Beast arrives in the living room at about 6:45 where the situation is explained. He immediately falls on his sword and says he'll stay home. We know Sparky isn't faking because today is a half-day of school with all of it being movies and other fun stuff. He doesn't have any interest in going. In any case, Beast was taking half a day off work anyway because I have another Cataloging Extravaganza to attend. [I've just realized that I didn't get into that last meeting at all! I'm shocked. Shocked. It was high drama.]

I leave the house (late) at 7:17, arriving at work a few seconds before my boss who is driving to the meeting. We pick up Amy, and head south.

The meeting begins at 10 and devolves (heh heh) into a fiasco by 11. There is shouting, accusation, counteraccusation, eye-rolling--and, to be fair, many attempts from the moderator to steer things back to the subject at hand, all roundly ignored. People with Midwestern high-pitched nasal voices who shouldn't be allowed to speak in public are speaking far too often just behind us. It is mayhem. At noon we break for lunch, having accomplished about 20 minutes of practical work.

There are suggestions of duct tape and big sticks brought to bear for the remainder of the day. The upside is that I haven't worried about Sparky much.

The afternoon improved, at least to the point of getting another 80 minutes' worth of practical work done (in about 3 hours). Who knew librarians could be so incredibly contentious and turf-guarding? Who knew that I could NOT KILL something who is, for 6 straight hours, crying out desperately for martyrdom? Who knew that I would be told at the end not to sit in front at anymore of these meetings?

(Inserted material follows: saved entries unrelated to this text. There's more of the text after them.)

Q: What does r2SCAN+rVV10 give for 3R-MoSeS (space group R3m) (at 600 K)?
A: The κph is 23 W m⁻¹ K⁻¹, the κ_lat without phonon-isotope scattering is 24 W m⁻¹ K⁻¹, the κ_lat (grain size 100 nm) is 13 W m⁻¹ K⁻¹, the lattice thermal diffusivity (D_lat) is 11 mm²/s, the isochoric heat capacity per unit volume is 2.08 MJ/(m³ K) and the heat-capacity-weighted anharmonic linewidth-to-frequency ratio in percent is 0.55.

Q: What does r2SCAN+rVV10 give for Mg5MnSb4 (space group P3m1, No. 156) (at a temperature of 300 K)?
A: The phonon thermal conductivity along the a axis is 1.4 W m⁻¹ K⁻¹, the lattice thermal conductivity κl in the b direction is 1.4 W m⁻¹ K⁻¹ and the LTC along the c-axis is 1.2 W m⁻¹ K⁻¹.

Q: What does r2SCAN give for RbVO2(IO3)2 (space group P-1, No. 2) (at a temperature of 300 K)?
A: The phonon thermal conductivity along the a axis is 1.2 W m⁻¹ K⁻¹, the lattice thermal conductivity κl in the b direction is 0.90 W m⁻¹ K⁻¹ and the LTC along the c-axis is 0.52 W m⁻¹ K⁻¹.

Q: What does r2SCAN give for SrAl4S7 (space group Pmn21, No. 31) (at a temperature of 600 K)?
A: The phonon thermal conductivity along the a axis is 0.58 W m⁻¹ K⁻¹, the lattice thermal conductivity κl in the b direction is 0.79 W m⁻¹ K⁻¹ and the LTC along the c-axis is 0.81 W m⁻¹ K⁻¹.

Q: What does r2SCAN+rVV10 give for InGa3Sb4 (space group P-43m, No. 215) (at a temperature of 300 K)?
A: The κph is 17 W m⁻¹ K⁻¹, the κ_lat without phonon-isotope scattering is 18 W m⁻¹ K⁻¹, the κ_lat (grain size 100 nm) is 6.7 W m⁻¹ K⁻¹, the lattice thermal diffusivity (D_lat) is 13 mm²/s, the isochoric heat capacity per unit volume is 1.32 MJ/(m³ K) and the heat-capacity-weighted anharmonic linewidth-to-frequency ratio in percent is 0.57.

Task: estimate the r2SCAN result for Ca2MgS3 (space group P-3m1, No. 164) (at a temperature of 600 K).
Answer: κph 4.0 W m⁻¹ K⁻¹, κ_lat without phonon-isotope scattering 4.1 W m⁻¹ K⁻¹, κ_lat (grain size 100 nm) 3.5 W m⁻¹ K⁻¹, lattice thermal diffusivity (D_lat) 2.1 mm²/s, isochoric heat capacity per unit volume 1.91 MJ/(m³ K) and heat-capacity-weighted anharmonic linewidth-to-frequency ratio in percent 3.5

Task: estimate the r2SCAN result for LaBiO4 (space group C2/c) (at 300 K).
Answer: phonon thermal conductivity along the a axis 5.4 W m⁻¹ K⁻¹, lattice thermal conductivity κl in the b direction 3.7 W m⁻¹ K⁻¹ and LTC along the c-axis 4.8 W m⁻¹ K⁻¹

Q: What does r2SCAN+rVV10 give for AgCd2InSe4 (space group I-42m, No. 121) (at a temperature of 300 K)?
A: The κph is 1.4 W m⁻¹ K⁻¹, the κ_lat without phonon-isotope scattering is 1.4 W m⁻¹ K⁻¹, the κ_lat (grain size 100 nm) is 0.98 W m⁻¹ K⁻¹, the lattice thermal diffusivity (D_lat) is 1.0 mm²/s, the isochoric heat capacity per unit volume is 1.43 MJ/(m³ K) and the heat-capacity-weighted anharmonic linewidth-to-frequency ratio in percent is 3.7.

Task: estimate the r2SCAN+U result for BiNi2FeO6 (space group R3, No. 146) (at a temperature of 300 K).
Answer: κph 9.9 W m⁻¹ K⁻¹, κ_lat without phonon-isotope scattering 10 W m⁻¹ K⁻¹, κ_lat (grain size 100 nm) 4.9 W m⁻¹ K⁻¹, lattice thermal diffusivity (D_lat) 3.3 mm²/s, isochoric heat capacity per unit volume 2.98 MJ/(m³ K) and heat-capacity-weighted anharmonic linewidth-to-frequency ratio in percent 1.5

Task: estimate the r2SCAN result for LBO (LBO) (at a temperature of 300 K).
Answer: κph 5.7 W m⁻¹ K⁻¹, κ_lat without phonon-isotope scattering 5.8 W m⁻¹ K⁻¹, κ_lat (grain size 100 nm) 4.1 W m⁻¹ K⁻¹, lattice thermal diffusivity (D_lat) 2.3 mm²/s, isochoric heat capacity per unit volume 2.42 MJ/(m³ K) and heat-capacity-weighted anharmonic linewidth-to-frequency ratio in percent 1.6
Experiment gives it a thermal conductivity of 3.5 W/(m K) (single crystal).

Q: What does r2SCAN give for Lu3(SeO3)4F (space group P63, No. 173) (at a temperature of 600 K)?
A: The κph is 0.81 W m⁻¹ K⁻¹, the κ_lat without phonon-isotope scattering is 0.81 W m⁻¹ K⁻¹, the κ_lat (grain size 100 nm) is 0.78 W m⁻¹ K⁻¹, the lattice thermal diffusivity (D_lat) is 0.32 mm²/s, the isochoric heat capacity per unit volume is 2.55 MJ/(m³ K) and the heat-capacity-weighted anharmonic linewidth-to-frequency ratio in percent is 7.1.

Task: estimate the r2SCAN result for NaLiNb2O4 (space group P-3m1, No. 164) (at a temperature of 600 K).
Answer: phonon thermal conductivity along the a axis 12 W m⁻¹ K⁻¹, lattice thermal conductivity κl in the b direction 12 W m⁻¹ K⁻¹ and LTC along the c-axis 2.4 W m⁻¹ K⁻¹

Q: What does r2SCAN give for SrCaSn2O6 (space group Pmn21) (at 300 K)?
A: The κph is 4.8 W m⁻¹ K⁻¹, the κ_lat without phonon-isotope scattering is 4.8 W m⁻¹ K⁻¹, the κ_lat (grain size 100 nm) is 3.3 W m⁻¹ K⁻¹, the lattice thermal diffusivity (D_lat) is 1.9 mm²/s, the isochoric heat capacity per unit volume is 2.58 MJ/(m³ K) and the heat-capacity-weighted anharmonic linewidth-to-frequency ratio in percent is 2.4.

Q: What does r2SCAN give for potassium tetratitanate (space group C2/m, No. 12) (at a temperature of 600 K)?
A: The phonon thermal conductivity along the a axis is 0.97 W m⁻¹ K⁻¹, the lattice thermal conductivity κl in the b direction is 2.6 W m⁻¹ K⁻¹ and the LTC along the c-axis is 1.7 W m⁻¹ K⁻¹.

Q: What does r2SCAN+U give for MnGaNbO6 (space group P42nm) (at 600 K)?
A: The κph is 4.4 W m⁻¹ K⁻¹, the κ_lat without phonon-isotope scattering is 4.5 W m⁻¹ K⁻¹, the κ_lat (grain size 100 nm) is 3.7 W m⁻¹ K⁻¹, the lattice thermal diffusivity (D_lat) is 1.2 mm²/s, the isochoric heat capacity per unit volume is 3.68 MJ/(m³ K) and the heat-capacity-weighted anharmonic linewidth-to-frequency ratio in percent is 5.2.

Task: estimate the r2SCAN result for La2Ti4O11 (space group C2/c, No. 15) (at a temperature of 600 K).
Answer: phonon thermal conductivity along the a axis 1.5 W m⁻¹ K⁻¹, lattice thermal conductivity κl in the b direction 2.0 W m⁻¹ K⁻¹ and LTC along the c-axis 2.0 W m⁻¹ K⁻¹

On the other hand, I'm now part of the subcommittee that gets to wrangle out all the details of the stuff that we couldn't solve with 30 people shouting suggestions (oh, wait, only 3 or 4 were shouting suggestions--it just seemed like 25 voices in the two chairs behind us). Lucky me. At least the Noisemakers aren't on the subcommittee.

We left to find ourselves under cloudy gray skies. In 10 minutes the rain had commenced. Not more than 20 minutes later, it was snowing enough that people had gone off the road in front of us. The trip home took twice as long as the trip down to the meeting, most of the last bit staring into blowing snow against the darkness of two-lane roads.

Sparky is, thankfully, mostly recovered. He ate his first meal of the day at 8:10 p.m. when we sat down to dinner--his was about 3 tablespoons of homemade mac 'n cheese. He's gone to bed now. My eyes are killing me. My head hurts. Dinner is not sitting well. I feel like I've been talking to Headache Woman (at work) for 24 straight hours. Or have a terrible case of altitude sickness combined with jet lag.

I'm sooooo going to bed, to sleep, perchance to dream (about Item Category I coding).